TP 3 (Digital Humanities & Informatics): Extraction of semantic statements on the content of specialist literature in the humanities using OpenAlex
In the humanities, too, the amount of specialist literature published each year exceeds the capacity of researchers many times over. Traditionally, abstracts and keywords (for articles) and reviews (for books) serve as a solution. However, these cannot make the content of a specialist article or book available comprehensively and, above all, not semantically and machine-readable, and thus richly analyzable in the sense of 'semantic publishing' (Shotton 2009, see also Schöch 2020).
The aim of the sub-project is to develop strategies for solving this challenge, which is of great relevance for classic research tasks such as determining the state of research or describing the research history of a research question (see Kreutz and Schenkel 2022). For this purpose, extensive collections of specialist literature from several humanities domains are to be semantically annotated manually in parts on the one hand, and on the other hand, the transformation of abstract and keywords or, if available, the full text of a publication into a manageable number of meaningful LOD statements is to be learned on this basis.
This also requires the modeling of the domain, at least in its rough elements, which means that aspects such as the nature of the underlying object of investigation, the epoch covered, the tools and methods used and the underlying specialist literature must be taken into account. In this respect, this sub-project is to be understood as a cross-sectional project that can make an important contribution to the integration of the results from the other sub-projects. The project could be operated on the basis of data from the Open Alex platform, where extensive metadata is already available in the form of LOD via an API or as a dump. However, the indexing depth of OpenAlex is comparatively low and follows the logic of a folksonomy rather than that of a structured model of a domain. This is to be made possible through the use of full texts (more information about the article content) and a data model of the domains examined (more structured vocabulary).
Team
- Prof. Dr. Ralf Schenkel
- Prof. Dr. Christof Schöch
- Jens Bruchertseifer
References
Kreutz, Christin Katharina, and Ralf Schenkel. 2022. “Scientific Paper Recommendation Systems: A Literature Review of Recent Publications.” International Journal on Digital Libraries 23 (4): 335–69. https://doi.org/10.1007/s00799-022-00339-w.

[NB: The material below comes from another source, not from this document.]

Computed values

rVV10 predicts that WSeTe (space group Cm) (+1.6% biaxial strain in the (001) plane) has a hole mass (harmonic mean over directions) of 1.203 m_e, an energy relative to the unstrained cell of 3.669 meV/atom and a mean in-plane stress, positive in tension of 1.453 GPa. LDA (VWN) predicts that NbWS3Te (space group P3m1, no. 156) (+3% biaxial strain in the (0001) plane) has a density of states within about 0.2 eV of the Fermi level of 0.751 states/eV per atom. WC gives GaAlP2 (space group P3m1) an energy of formation of -0.49 eV per atom. MS2 predicts that BaSrOSe (space group P4/mmm) (at 4 GPa) has a volume of 25.4 Å³ per atom. revTPSS gives WS3 (space group P4/ncc, no. 130) (remark: doubtful: it includes the strain energy of another functional's geometry) an energy of formation of -0.21 eV per atom. Experiment gives Hf0.5Zr0.5O2 (alloy, mixed orthorhombic/tetragonal) a static permittivity of 36 (298 K, 10 nm ALD film, oxygen-rich (10 s ozone dose), 1 kHz, zero bias, small-signal capacitance). GGA-PBEsol gives HfZrO4 (space group Pc, no. 7) a static permittivity of 19.4. GGA-PBE gives LaSO (space group Cmce, no. 64) (+1.5% uniaxial strain along [100], other dimensions held) (remark: doubtful) a hole mass (harmonic mean over directions) of 0.862 m_e. GGA-PBEsol predicts that Ti2PtAl5 (space group P2, no. 3) has an energy of formation of -0.40 eV per atom. GGA-PBEsol gives In3AlN4 (space group Pc, no. 7) (+2% biaxial strain in the (001) plane) a volume of 14.3 Å³ per atom. When Co2MnGa (Fm-3m) is measured, the saturation moment per atom is 1.01 μB (cubic Heusler). r²SCAN predicts that Heusler Co2MnGa (space group Fm-3m) has a net moment of 1.09 μB per atom. MACE-MPA-0 (machine-learned potential) gives GdGa3O6 (space group C2/m, no. 12) an energy of formation of -2.35 eV per atom. GGA-PBE predicts that Cd2CuGeO4 (space group Cm, no. 8) (on the lattice of Mg2CuGeO4) (remark: doubtful: a control may not isolate what it is meant to, or may not be quite as described) has a mean distance to the nearest neighbour of 1.971 Å and a mean distance from the Cd site to its first shell of neighbours of 2.379 Å.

Schöch, Christof. 2020. “Open Access für die Maschinen.” In Die Zukunft des kunsthistorischen Publizierens, herausgegeben von Maria Effinger & Hubertus Kohle. Heidelberg: ART-Books. https://doi.org/10.11588/arthistoricum.663.c9210.
Shotton, David. 2009. “Semantic Publishing: The Coming Revolution in Scientific Journal Publishing.” Learned Publishing 22 (2): 85–94. https://doi.org/10.1087/2009202.